In the latest report "Water Quality Control for human consumption", 2020, released by the Water and Waste Services Regulatory Authority (ERSAR ), an improvement is evident at national level in the water safety within the public network.
In all the towns where INDAQUA operates, (Fafe, Matosinhos, Oliveira de Azeméis, Santa Maria da Feira, Santo Tirso, Trofa and Vila do Conde), safety levels between 99.8% and 100% were achieved.
The results published by the Portuguese regulator place all MIYA´s companies above the national average (98.85%). For Pedro Perdigão, CEO of INDAQUA, the consecutive recognition of the quality of the water distributed by the company and the sector has "great importance, as it highlights the fundamental role of the water from the public network in guaranteeing local residents´ safety".
"There are still thousands of Portuguese people who, despite having access to water of proven quality, choose not to connect to the public network or, if they do connect, choose not to use it.
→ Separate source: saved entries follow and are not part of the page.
Compound	Case	Functional	Remark	Result
a-InGaO (In:Ga = 1:1)	In atom (with a share of the trapped electrons; neighbours O at 2.08, 2.14, 2.17 and 2.50 Å; nearest metal Ga at 2.55 Å; 2.19 Å from the defect) at an O vacancy (charge 0; the missing O was bonded to 1 In and 2 Ga; nearest metals Ga at 1.6 Å, In at 2.2 Å, Ga at 3.1 Å, Ga at 3.7 Å and In at 3.8 Å)	DFT (r2SCAN)	a learned potential made the glass	change in atomic-sphere s occupancy Δns (same atom, with the defect minus without) 0.16
aqueous cleavage of the Si-N bond of SiF3-NHSiH3 (a cluster model of silicon nitride) by acetic acid	3 further explicit waters, etchant at 1 mol/L, associative path	ωB97M-V/SMD//B3LYP-D4	this method missed its lab check; ωB97M-V's Si-N barriers are far below those from measured etch rates	gas-phase electronic component of the free-energy barrier at 25 °C 52.8 kJ mol⁻¹; continuum solvation term of the activation Gibbs energy ΔG‡ at 25 °C 5.4 kJ mol⁻¹; zero-point correction to the Gibbs free energy barrier at 25 °C -12.1 kJ mol⁻¹; thermal enthalpy term ΔH‡_therm of the Gibbs energy of activation at 25 °C -0.1 kJ mol⁻¹; activation entropy term −TΔS‡ at 25 °C -0.8 kJ mol⁻¹
gas-phase reaction Sn(SiMe3)Cl3 → SnCl3 + SiMe3	-	a collision-limit estimate on r2SCAN-D4//PBE0-D3(BJ)	not checked against measurements	log10 k∞ (s⁻¹), upper bound, 200 °C -11.7; log10 k∞ (s⁻¹), upper bound, 300 °C -6.3; log10 k∞ (s⁻¹), upper bound, 400 °C -2.6
an O vacancy near the interface of La-doped HfO2/SiO2 on Si(001)	0.2 Å into the amorphous HfO2 from interface 2, the first interface of SiO2 with HfO2, total charge 0, reaction: the O vacancy + H2 → 2 H on its cations	HISS + transition-state theory with a kT/h prefactor	one path at one site in one model; the bonds that change differ from those named; not checked against measurements	log10 of the ZPE-corrected forward rate constant in s⁻¹ at 125 °C 10.2; log10 of the ZPE-corrected forward rate constant in s⁻¹ at 400 °C 11.5; log10 of the reverse-reaction rate per second with zero-point vibrational energy correction, 125 °C 4.9; log10 of the reverse-reaction rate per second with zero-point vibrational energy correction, 400 °C 8.4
Task: estimate the PET-OMat-S (machine-learned potential) result for BaLa2Zn2 (Cmmm) (on the lattice of BaCa2Zn2) (remark: without LO-TO splitting).
Answer: highest-frequency Γ mode without LO–TO splitting 165 cm^-1

Q: What does DFT (PBEsol) give for In<sub>5</sub>P<sub>4</sub>Sb (R3m) (remark: without LO-TO splitting)?
A: The highest-frequency Γ mode without LO–TO splitting is 318 cm^-1.

Q: What does DFT (PBEsol) give for TiNbMoGe (P4mm) (remark: without LO-TO splitting)?
A: The highest-frequency Γ mode without LO–TO splitting is 272 cm^-1.

Task: estimate the hybrid DFT (HSE06) result for TiTaNi<sub>2</sub>Si<sub>2</sub> (Amm2) (remark: without LO-TO splitting).
Answer: highest-frequency Γ mode without LO–TO splitting 418 cm^-1

Q: What does PET-OMAD-S (machine-learned potential) give for GaSiCN (P3m1) (remark: without LO-TO splitting)?
A: The highest-frequency Γ mode without LO–TO splitting is 769 cm^-1.

Q: What does DFT (r2SCAN) give for K<sub>2</sub>S<sub>2</sub>O<sub>5</sub> (P2<sub>1</sub>/m) (-0.75% biaxial strain in the (001) plane) (remark: without LO-TO splitting)?
A: The highest-frequency Γ mode without LO–TO splitting is 1180 cm^-1.

Task: estimate the MACE-MPA-0 (machine-learned potential) result for CoCu (Amm2) (remark: without LO-TO splitting).
Answer: highest-frequency Γ mode without LO–TO splitting 240 cm^-1

Task: estimate the PBEsol+D3(BJ) result for NaAgS (F-43m) (remark: without LO-TO splitting).
Answer: highest-frequency Γ mode without LO–TO splitting 274 cm^-1

Task: estimate the HISS result for ScIrGa<sub>2</sub> (Cmcm) (at 6 GPa) (remark: without LO-TO splitting).
Answer: highest-frequency Γ mode without LO–TO splitting 258 cm^-1

Task: estimate the PET-OMat-S (machine-learned potential) result for RuAuSn4 (P4/mmm) (remark: without LO-TO splitting).
Answer: highest-frequency Γ mode without LO–TO splitting 161 cm^-1

Q: What does SevenNet-l3i5 (machine-learned potential) give for BaIrSiO<sub>6</sub> (P312) (+2% uniaxial strain along [11-20]) (remark: without LO-TO splitting)?
A: The highest-frequency Γ mode without LO–TO splitting is 695 cm^-1.

Q: What does DFT (PBEsol) give for Ag<sub>2</sub>NaInBr<sub>4</sub> (P2/m) (remark: without LO-TO splitting)?
A: The highest-frequency Γ mode without LO–TO splitting is 130 cm^-1.

Task: estimate the DFT (PBEsol) result for SrCu2SiTe4 (I222) (remark: doubtful: it relaxed to a cell whose proportions differ from the given one's by over 8%; without LO-TO splitting).
Answer: highest-frequency Γ mode without LO–TO splitting 341 cm^-1

Q: What does DFT (PBEsol) give for chalcostibite CuSbS2 (Pnma) (-2.4% uniaxial strain along [010]) (remark: without LO-TO splitting)?
A: The highest-frequency Γ mode without LO–TO splitting is 351 cm^-1.
Measurements on CuSbS2 (chalcostibite, Pnma) find a highest zone-centre phonon of 335 cm⁻¹ (film, Raman).

Q: What does DFT (r2SCAN) give for YBiO<sub>4</sub> (P2/c) (remark: without LO-TO splitting)?
A: The highest-frequency Γ mode without LO–TO splitting is 635 cm^-1.

Task: estimate the WC result for ReAlPb (I4mm) (remark: without LO-TO splitting).
Answer: highest-frequency Γ mode without LO–TO splitting 317 cm^-1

Calculated properties

crystal & system & functional & remark & W 4f7/2 binding energy (referenced to the Fermi level, calibrated to one measured line) [eV] & W 4f7/2 binding energy shift relative to the substrate peak [eV] \\
\hline
clean (110) surface of tungsten & surface W atom (bonded to 10 W, and to C of the adsorbate; level with the adsorbate-free surface's top heavy atom; one of 3 alike) beside intact adsorbed CO, surface coverage 0.88 nm⁻² & PBEsol ΔSCF on r2SCAN+rVV10 geometries & its lab check passed, but had no case like this & 31.26 & -0.13 \\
Simulation summary

r²SCAN+rVV10 gives a B atom occupying a Ge lattice site in alpha-GeTe (#160) a nearest-neighbour distance d_NN of B (neighbour: Te), charge +1 of 2.20 angstrom, a displacement of B from the lattice site in charge state +1 of 1.10 angstrom, a nearest-neighbour distance d_NN of B (neighbour: Te), charge 0 of 2.24 angstrom, a displacement of B from the lattice site in charge state 0 of 0.87 angstrom, a nearest-neighbour distance d_NN of B (neighbour: Te), charge -1 of 2.40 angstrom and a displacement of B from the lattice site in charge state -1 of 0.46 angstrom.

Calculated properties

We ran SCAN on zirconium dialuminide (P6/mmm, hexagonal) and found that its mean atomic volume is 18 Å³ per atom.
We ran r²SCAN+D3(BJ) on HfSn4S6Se4 (P3m1, trigonal) (+1.5% (0001) biaxial strain) and found that its mean atomic volume is 25 Å³ per atom.
As measured, Sb2S3 (Pnma) has a volume of 24.38 Å³/atom (293 K, diffraction). We ran optB88-vdW on antimony sulfide (Pmn2_1, orthorhombic) and found that its mean atomic volume is 30 Å³ per atom.
When CoTeI (Pmmn) (+0.8% uniaxial strain along [100]) is calculated with rVV10, the mean atomic volume is 27 Å³ per atom.
When NbWGe2Si2 (P4mm, tetragonal) is calculated with PBEsol, the mean atomic volume is 15 Å³ per atom.
We ran r2SCAN on ordered Sc0.75Ga0.25N (Pmmn, orthorhombic) and found that its mean atomic volume is 11 Å³ per atom.
In experiments on CuAlSe2 (I-42d), the volume is 21.54 Å³/atom (diffraction). We ran r2SCAN on CuAlSe2 (P3m1) and found that its mean atomic volume is 22 Å³ per atom.
When HfCrN (P4/nmm, tetragonal) is calculated with PET-OMat-S (machine-learned potential), the mean atomic volume is 12 Å³ per atom.
We ran PBEsol on Cd2Hg4Se3S3 (P1, triclinic) and found that its mean atomic volume is 27 Å³ per atom.
When TaAu5 (Cmmm, orthorhombic) is calculated with HSE06, the mean atomic volume is 18 Å³ per atom.
We ran PET-OMAD-S (machine-learned potential) on ordered RbBr0.75I0.25 (Cmmm, orthorhombic) and found that its mean atomic volume is 42 Å³ per atom.
We ran PBEsol on CaSnF6 (Fm-3m, cubic) (under 4 GPa) and found that its mean atomic volume is 18 Å³ per atom.
We ran PET-OMat-S (machine-learned potential) on BaCa2SeO6 (R-3, rhombohedral) (+2% (0001) biaxial strain) and found that its mean atomic volume is 15 Å³ per atom.
When La2AsTe (P4/mmm, tetragonal) is calculated with N12, the mean atomic volume is 31 Å³ per atom.
We ran PBEsol on In2Si2S3O3 (P1, triclinic) and found that its mean atomic volume is 17 Å³ per atom.
When Mo2PtNi (Pmm2) is calculated with BEEF-vdW, the mean atomic volume is 15 Å³ per atom.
formula & space group & system & method & V/N [A^3/atom] & observed \\
\hline
CGe$_{7}$ & Amm2, orthorhombic & - & SOGGA & 19.6 & - \\
C$_{4}$Ge$_{2}$Pb$_{5}$Sn & P1, triclinic & - & PET-MAD-S 1.6 (machine-learned potential) & 22.0 & - \\
Cs4Zn4AsP3 & Imm2 & - & DFT-HSE06 & 29.4 & - \\
CaMn$_{2}$Sn$_{2}$ & I4/mmm, tetragonal & - & DFT (LDA) & 20.6 & - \\
D019 GeMn$_{3}$ & - & -1.2% biaxial strain in the (11-20) plane & DFT-PBEsol & 11.4 & - \\
GeSi$_{2}$ & P3m1, trigonal & - & PET-OMat-S (machine-learned potential) & 21.4 & - \\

Private wells and boreholes often appear as alternative sources, but it is vital to alert to the risk they pose to people’s health. The lack of permanent analytical control, associated with kinds of contamination hidden to the consumer often lead to the human consumption of unsafe water," warns INDAQUA's CEO.
In the case of INDAQUA, despite the safety levels proven each year by the regulator, only 40% of its customers admit to consuming water from the network, according to a survey conducted by the company between March and April, resorting to the use of private sources or, alternatively, bottled water - a reality that brings environmental impacts and risks to public health, as shown by the results of the study "Quality Of Water From Private Sources", also promoted by INDAQUA with the aid of independent technicians and laboratories. The study showed that 77% of the 800 wells and boreholes analysed, even now in 2020 did not meet the minimum standards that guarantee the safety and quality of water for human consumption.